While it is not required for the pattern to be valid, the changing volume of trading is a strong indication that the reversal will come. The volume should reduce on each successive peak, indicating that the bullish uptrend is losing momentum, and in particular the volume should be very light up to the right shoulder. Sometimes the volume will increase as the price drops through the neckline reinforcing the change to a downtrend.

What has just been described as a simple weakening of an uptrend, and a change to a downtrend. The pattern itself is not magical, but is a typical price curve traced out during a reversal. However, it does give you a particular form and shape to look for on the chart.

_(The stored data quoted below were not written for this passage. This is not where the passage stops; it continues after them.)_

Crystal, Space group, Method, Result
K2ZnTe2, No. 72, r2SCAN+rVV10, electron DOS mass mde 1.1 m_e; conduction band effective density of states Nc at room temperature 3e+19 cm⁻³; energy distance from the lowest conduction band to the next 1.00 eV; effective mass (holes) 1.9 m_e; hole DOS mass mdh 2.5 m_e; effective density of states in the valence band at room temperature 9.9e+19 cm⁻³
C12H22O4, P-1, r2SCAN+rVV10, electron DOS mass mde 3.1 m_e; conduction band effective density of states Nc at room temperature 1.4e+20 cm⁻³; energy distance from the lowest conduction band to the next 0.26 eV; hole DOS mass mdh 15 m_e; effective density of states in the valence band at room temperature 1.5e+21 cm⁻³; ΔE(VB1–VB2) 0.07 eV
Fe2Mo3O8, Cmc21, r2SCAN+U, electron DOS mass mde 14 m_e; conduction band effective density of states Nc at room temperature 1.3e+21 cm⁻³; ΔE to next CB (same spin) 0.03 eV; effective mass (holes) 18 m_e; hole DOS mass mdh 14 m_e; effective density of states in the valence band at room temperature 1.4e+21 cm⁻³
K2VAs2, No. 72, r2SCAN+rVV10, electron DOS mass mde 1.2 m_e; conduction band effective density of states Nc at room temperature 3.5e+19 cm⁻³; ΔE to next CB (same spin) 0.70 eV; effective mass (holes) 0.33 m_e; hole DOS mass mdh 2.8 m_e; effective density of states in the valence band at room temperature 1.2e+20 cm⁻³
CeAgGe, No. 186, DFT-r2SCAN, electron DOS mass mde 0.87 m_e; conduction band effective density of states Nc at room temperature 2e+19 cm⁻³; ΔE to next CB (same spin) 0.19 eV; effective mass (holes) 0.85 m_e; hole DOS mass mdh 1.2 m_e; effective density of states in the valence band at room temperature 3.2e+19 cm⁻³
AgUI6, No. 162, r2SCAN+rVV10, electron DOS mass mde 4.0 m_e; conduction band effective density of states Nc at room temperature 2e+20 cm⁻³; ΔE to next CB (same spin) 0.01 eV; effective mass (holes) 2.0 m_e; hole DOS mass mdh 3.7 m_e; effective density of states in the valence band at room temperature 1.8e+20 cm⁻³
Li2CuNiO4, No. 15, r2SCAN+U, electron DOS mass mde 5.3 m_e; conduction band effective density of states Nc at room temperature 3.1e+20 cm⁻³; ΔE to next CB (same spin) 0.01 eV; effective mass (holes) 1.7 m_e; hole DOS mass mdh 1.9 m_e; effective density of states in the valence band at room temperature 6.8e+19 cm⁻³
Na2BeGe2O6, No. 43, DFT-r2SCAN, electron DOS mass mde 0.46 m_e; conduction band effective density of states Nc at room temperature 7.7e+18 cm⁻³; energy distance from the lowest conduction band to the next 1.23 eV; effective mass (holes) 15 m_e; hole DOS mass mdh 7.2 m_e; effective density of states in the valence band at room temperature 4.8e+20 cm⁻³
K5TiCl8, No. 65, r2SCAN+U+rVV10, electron DOS mass mde 7.7 m_e; conduction band effective density of states Nc at room temperature 5.4e+20 cm⁻³; ΔE to next CB (same spin) 0.00 eV; spin splitting between the conduction band edges 0.65 eV; effective mass (holes) 30 m_e; hole DOS mass mdh 8.7 m_e
Rb2PmYSe4, No. 10, r2SCAN+rVV10, electron DOS mass mde 1.2 m_e; conduction band effective density of states Nc at room temperature 3.4e+19 cm⁻³; energy distance from the lowest conduction band to the next 0.01 eV; effective mass (holes) 0.74 m_e; hole DOS mass mdh 1.4 m_e; effective density of states in the valence band at room temperature 4.3e+19 cm⁻³
PbFeO4, No. 13, r2SCAN+U, electron DOS mass mde 1.9 m_e; conduction band effective density of states Nc at room temperature 6.5e+19 cm⁻³; ΔE to next CB (same spin) 0.46 eV; effective mass (holes) 4.3 m_e; hole DOS mass mdh 7.0 m_e; effective density of states in the valence band at room temperature 4.6e+20 cm⁻³
Ba3SrPa2O9, No. 5, DFT-r2SCAN, electron DOS mass mde 21 m_e; conduction band effective density of states Nc at room temperature 2.4e+21 cm⁻³; energy distance from the lowest conduction band to the next 0.01 eV; effective mass (holes) 2.7 m_e; hole DOS mass mdh 5.3 m_e; effective density of states in the valence band at room temperature 3.1e+20 cm⁻³
SbSiSe3, No. 148, r2SCAN+rVV10, electron DOS mass mde 0.20 m_e; conduction band effective density of states Nc at room temperature 2.3e+18 cm⁻³; energy distance from the lowest conduction band to the next 0.94 eV; effective mass (holes) 0.61 m_e; hole DOS mass mdh 1.0 m_e; effective density of states in the valence band at room temperature 2.7e+19 cm⁻³
K2NaNpO4, P2/m, DFT-r2SCAN, electron DOS mass mde 16 m_e; conduction band effective density of states Nc at room temperature 1.6e+21 cm⁻³; ΔE to next CB (same spin) 0.05 eV; spin splitting between the conduction band edges 0.45 eV; effective mass (holes) 19 m_e; hole DOS mass mdh 15 m_e
CuRuO3F, No. 2, DFT-r2SCAN, electron DOS mass mde 1.9 m_e; conduction band effective density of states Nc at room temperature 6.7e+19 cm⁻³; ΔE to next CB (same spin) 0.22 eV; effective mass (holes) 3.3 m_e; hole DOS mass mdh 6.3 m_e; effective density of states in the valence band at room temperature 4e+20 cm⁻³
LiSr3IrO6, No. 15, DFT-r2SCAN, electron DOS mass mde 11 m_e; conduction band effective density of states Nc at room temperature 9e+20 cm⁻³; ΔE to next CB (same spin) 0.00 eV; effective mass (holes) 13 m_e; hole DOS mass mdh 15 m_e; effective density of states in the valence band at room temperature 1.4e+21 cm⁻³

Inverse Head and Shoulders

Not surprisingly, the inverse head and shoulders occurs when a downtrend reverses into an uptrend. It is basically the same as the head and shoulders, but inverted, and the analysis is very similar. Here is the form:

The amount of volume of trading is more important in identifying this pattern than the previous one. Volume does not matter much in a downtrend, but an uptrend you definitely want to see strengthening volume, which would be up from the head and also up from the right shoulder. This confirms that the uptrend is valid and should take over.

Head and Shoulders Variations

As we do not live in a perfect world, you will seldom see such a clean example of the head and shoulders pattern as depicted here. Patterns are typically subject to interpretation, and you have to think about what the price and volume actions are indicating to you.

One variation is called the complex head and shoulders pattern, and this is the head and shoulders pattern but with extra parts. The extra parts could include a double shoulder or a double head. All it really means is that the change from one trend to another is taking a little longer, and the pattern is just as good at marking a reversal.

Sometimes you will get a failed head and shoulders pattern. Even once the price has dropped through the neckline, it is possible that the reversal will fail, and the change of trend not occur. The first indication of this would be the price going back above the neckline, which should not occur once the neckline is broken. Sometimes you can even see the original trend resume. Pattern analysis is not an exact science, and trading will always give you exceptions to any rule.

The head and shoulders pattern can appear to signal a continuation rather than a reversal, although you do not see this as often. You’re not likely to get the two confused, as the head and shoulders continuation occurs in an established downtrend. The result in either case is that the head and shoulders is followed by downtrend, which takes away any ambiguity.